> _Exercise instructions_
List every hyphenated word or phrase that appears in the passage about the word Enough, in order of appearance.

> _Provided passage_
The conversation turned yet again to Enough. I kind of have a love/hate relationship with that word.
On the one hand it can seem so satisfying.
When my grandmother was alive, she always kept cookies on hand. Sometimes she would have a coffee can filled with her melt-in-your-mouth sugar cookies. I loved if I saw my name felt-markered on masking-tape stuck to the can’s flimsy plastic lid. They were my favorite. “Did you get enough?” she’d ask. “Oh my – YES. Thank you Margaret!” I’d reply, wondering how in the world I ate half the can before even getting out the door. More than enough — for the moment. Just thinking about them makes me feel like I could use some right about now.
So I guess even satisfying-enough is momentary.
Because, that’s the story with things of this world and Enough – it changes on dime. Of course that’s the case with food: we’re hungry; we eat; we’re full; we’re not; and the dance begins again. But, that un-nerving cycle doesn’t stop at the dinner table. It bleeds into every do-all and be-all pressure or stress that surrounds us.

> _Extracted data_
{"compound": "orthorhombic Fe6MoTi5", "space_group": "Immm, no. 71", "method": "v2-sregTM", "total magnetic moment per atom [μB per atom]": 0.12}
{"compound": "NiCo4Ge2", "space_group": "R-3m", "method": "BEEF-vdW", "total magnetic moment per atom [μB per atom]": 0.30}
{"compound": "B2 CoFe", "system": "+1.6% uniaxial strain along [001], other dimensions held", "method": "r²SCAN", "total magnetic moment per atom [μB per atom]": 2.42, "observed": "unstrained CoFe (ordered CsCl type, Pm-3m): saturation moment per atom 2.5 μB (298 K, atomically ordered, approximate value)"}
{"compound": "trigonal Fe2Se6Sr", "space_group": "P-31m, no. 162", "method": "r²SCAN", "total magnetic moment per atom [μB per atom]": 0.56}
{"compound": "hexagonal Al3MnNi2Y3", "space_group": "P-62m, no. 189", "system": "spins parallel", "method": "WC", "total magnetic moment per atom [μB per atom]": 0.32}
{"compound": "NpIr2Ge2", "space_group": "I4/mmm", "method": "HSE", "total magnetic moment per atom [μB per atom]": 0.83}
{"compound": "Fe6In2SnPb3", "space_group": "Imm2", "system": "at 6 GPa", "method": "optB86b-vdW", "remark": "not the ground state", "total magnetic moment per atom [μB per atom]": 0.93}
{"compound": "ilmenite-type MnGeO3", "space_group": "R-3", "system": "-1% biaxial strain in the (0001) plane", "method": "r2SCAN+rVV10", "total magnetic moment per atom [μB per atom]": 0.00}
{"compound": "AlB2-type MnB2", "space_group": "P6/mmm", "method": "DFT-LDA", "remark": "not the ground state", "total magnetic moment per atom [μB per atom]": 0.54, "observed": "saturation moment per atom 0.19 μB (per Mn atom, corrected for Mn3B4 impurity)"}
{"compound": "Y3FeMg5", "space_group": "P-62m", "system": "on the lattice of Y3FeIn5", "method": "HSE", "total magnetic moment per atom [μB per atom]": 0.38}
{"compound": "orthorhombic Co2IrMo2Pt3", "space_group": "Pmm2, no. 25", "method": "v2-sregTM", "total magnetic moment per atom [μB per atom]": 0.55}
{"compound": "monoclinic NiPd5", "space_group": "C2/m, no. 12", "system": "on the lattice of PtPd5", "method": "GGA-PBEsol", "total magnetic moment per atom [μB per atom]": 0.46}
{"compound": "orthorhombic CoInNiSb", "space_group": "Pmma, no. 51", "system": "+3% biaxial strain in the (100) plane, other dimensions held", "method": "HSE", "remark": "doubtful: the cells may be in different spin or electronic states, so their differences needn't come from the stated change", "total magnetic moment per atom [μB per atom]": 0.39}
{"compound": "orthorhombic Au3F7Fe", "space_group": "Cmmm, no. 65", "method": "HSE", "total magnetic moment per atom [μB per atom]": 0.36}
{"compound": "orthorhombic Co3IrNi", "space_group": "Imm2, no. 44", "system": "-2% biaxial strain in the (010) plane", "method": "SOGGA", "total magnetic moment per atom [μB per atom]": 0.00}
{"compound": "tetragonal Al3Cu6NbTi2", "space_group": "P4/mmm, no. 123", "method": "HSE", "total magnetic moment per atom [μB per atom]": 0.19}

> _Written response_
- melt-in-your-mouth
- felt-markered
- masking-tape
- satisfying-enough
- un-nerving
- do-all
- be-all